Excerpted passage.
Skip to main content

pySymStat: average orientations, including both spatial rotations and projection directions, while accounting for molecular symmetry.

Project description

pySymStat Overview

pySymStat is a Python software package designed to average orientations, including both spatial rotations and projection directions, while accounting for molecular symmetry.

Publications

This program package implements algorithm proposed in the paper The Moments of Orientation Estimations Considering Molecular Symmetry in Cryo-EM.

Installation

CryoSieve is an open-source software, developed using Python. Please access our source code on GitHub.

Installing pySymStat

Install pySymStat by executing the following command with Pip:

pip install pysymstat

Verifying Installation

Open your Python environment, and execute the following command to import the pySymStat package:

import pySymStat

Then, list all functions, classes, and modules included in pySymStat by running:

print(dir(pySymStat))

Tutorial

The function averaging_SO3_G.mean_variance_SO3_G calculates the mean and variance of a given set of spatial rotations represented as unit quaternions. Meanwhile, the function averaging_S2_G.mean_variance_S2_G computes the mean and variance of a given set of projection directions represented as unit vectors. Click the hyperlinks to view the descriptions, help information, source code, and demo script for these two functions.

A set of functions related to these calculations is also provided in this package. Please refer to the Function List section for a comprehensive list.

Function List

conversion.euler_to_quaternion

euler_to_quaternion(src: numpy.ndarray) -> numpy.ndarray
    The `euler_to_quaternion` function converts Euler angles (Relion's convention) to a unit quaternion.
    - `src`: This is a Numpy vector of type `np.float64` with a length of 3, representing `rlnAngleRot`, `rlnAngleTilt`, and `rlnAnglePsi` in Relion's starfile convention.

source demo

conversion.quaternion_to_euler

quaternion_to_euler(src: numpy.ndarray) -> numpy.ndarray
    The `quaternion_to_euler` function converts a unit quaternion to Euler angles (Relion's convention).
    - `src`: This is a Numpy vector of type `np.float64` with a length of 4, which is a quaternion representing a spatial rotation.

source demo

quaternion.quat_conj

quat_conj(q: numpy.ndarray) -> numpy.ndarray
    The `quat_conj` functions calculates the conjugate of an input quaternion.
    - `q`: This is a quaternion and should be a NumPy vector of type `np.float64` with a length of 4.

source demo

quaternion.quat_mult

quat_mult(q1: numpy.ndarray, q2: numpy.ndarray) -> numpy.ndarray
    The `quat_mult` functions calculates the product of two input quaternions.

Your assignment.
Going by the pySymStat page, decide whether each statement agrees with it. Reply yes or no to each and quote the deciding words.
(a) The package is installed with Pip.
(b) The function averaging_S2_G.mean_variance_S2_G works on projection directions represented as unit quaternions.
(c) The `src` argument of `quaternion_to_euler` has a length of 4.

Data block.
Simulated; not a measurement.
{"formula": "YRh2In", "space_group": "P4/mmm", "property": "relaxed structure and formation energy", "method": {"name": "r²SCAN", "program": "dft", "known_error": "On alloys and other crystals with few anions or none in our tests, it missed measured formation enthalpies by 0.05 eV per atom and volumes by 1.5% on average. Its competing phases and elements may have used any of our builds. Put on one zero, their energies agreed within 0.13 meV per atom in nine of ten, but about one magnetic run in fifty ended in another state."}, "notes": ["A learned potential took the relaxation's first steps, and DFT finished it. No distortion of lower symmetry was looked for, except any that an order of spins or orbitals brings, so the crystal may be unstable against one.", "The hull is built from a list of measured and predicted phases of these elements, in the same method. Most of those were relaxed by a learned potential and then loosely by DFT, which in a few left the potential's cell as it was.", "In our tests the cohesive energies of 22 transition metals missed by 0.4 eV per atom on average, and a compound carries its elements' errors in proportion.", "The states at the Fermi level are averaged over about 0.1 eV.", "The formation energy is relative to hcp Y (ferromagnetic in r²SCAN, unlike the real metal; the moments lower that metal by about 40 meV per Y atom), fcc Rh and tetragonal In."], "values": {"formation_energy_eV_per_atom": -0.816, "energy_above_hull_meV_per_atom": 0, "cohesive_energy_eV_per_atom": 5.17, "band_gap_eV": 0.0, "states_at_fermi_level_per_eV_per_atom": 0.15, "unenhanced_sommerfeld_coefficient_mJ_per_K2_per_mol_of_atoms": 0.35, "density_g_per_cm3": 9.52, "volume_Å3_per_atom": 17.86, "magnetic_order": "none", "dimensions_of_bonding": 3, "is_polar": false, "nearest_neighbours_Å": {"Rh–In": 2.86, "Y–Rh": 2.86}, "neighbours": {"Y": "8 Rh at 2.86 Å, 4 In at 3.18 Å and 2 Y at 3.53 Å", "Rh": "4 Y at 2.86 Å, 4 In at 2.86 Å and 4 Rh at 3.18 Å", "In": "8 Rh at 2.86 Å and 4 Y at 3.18 Å"}, "shortest_distances_of_other_pairs_Å": {"In–In": 3.53}, "lowest_mixture_of_other_formulas": [{"formula": "YRh3In2", "space_group": "P-3m1", "share_of_atoms": 0.5, "formation_energy_eV_per_atom": -0.715, "structure_is_from": "Alexandria"}, {"formula": "Y2Rh3In", "space_group": "P-3m1", "share_of_atoms": 0.5, "formation_energy_eV_per_atom": -0.817, "structure_is_from": "Alexandria"}], "energy_above_that_mixture_meV_per_atom": -50}, "structure": {"cell": {"a": 4.498, "c": 3.531}, "sites": [["Y", "1a", 0, 0, 0], ["Rh", "2e", 0, 0.5, 0.5], ["In", "1c", 0.5, 0.5, 0]], "relaxed_in": "r²SCAN", "before_relaxation": {"source": "a calculated one from the Open Quantum Materials Database", "space_group": "P4/mmm", "cell": {"a": 4.534, "c": 3.566}, "sites": [["Y", "1a", 0, 0, 0], ["Rh", "2e", 0, 0.5, 0.5], ["In", "1c", 0.5, 0.5, 0]]}}, "notes_on_the_results": {"notes": ["Another structure of this formula, one from the Materials Project in space group Fm-3m, lies 6 meV per atom above the crystal.", "No lower state came from starting with parallel spins.", "Its electrons could fill whole bands, but these overlap the next by at least 1.24 eV."]}, "run_times": {"relaxation_and_ground_state": ["The learned potential PET-MAD, first guess at the structure, which DFT may not use (4 atoms): 11 s on 4 vCPUs (Intel Xeon).", "r²SCAN single point, 4 runs (4 atoms): from 6 s (432 k-points, light settings) to 8 s (432 k-points, spin-polarised, light settings) on 4 vCPUs (AMD EPYC), summing to 28 s.", "r²SCAN relaxation (4 atoms, 504 k-points, 4 steps): 11 s on 4 vCPUs (AMD EPYC).", "r²SCAN relaxation (4 atoms, 2,904 k-points, 5 steps): 13 s on 16 vCPUs (AMD EPYC).", "r²SCAN single point with band energies (4 atoms, 576 k-points, bands at 283 k-points): 9 s on 4 vCPUs (AMD EPYC).", "Together these used 7.4 vCPU-minutes."]}}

Result.
(a) Yes: "Install pySymStat by executing the following command with Pip"
(b) No: "computes the mean and variance of a given set of projection directions represented as unit vectors"
(c) Yes: "This is a Numpy vector of type `np.float64` with a length of 4, which is a quaternion representing a spatial rotation."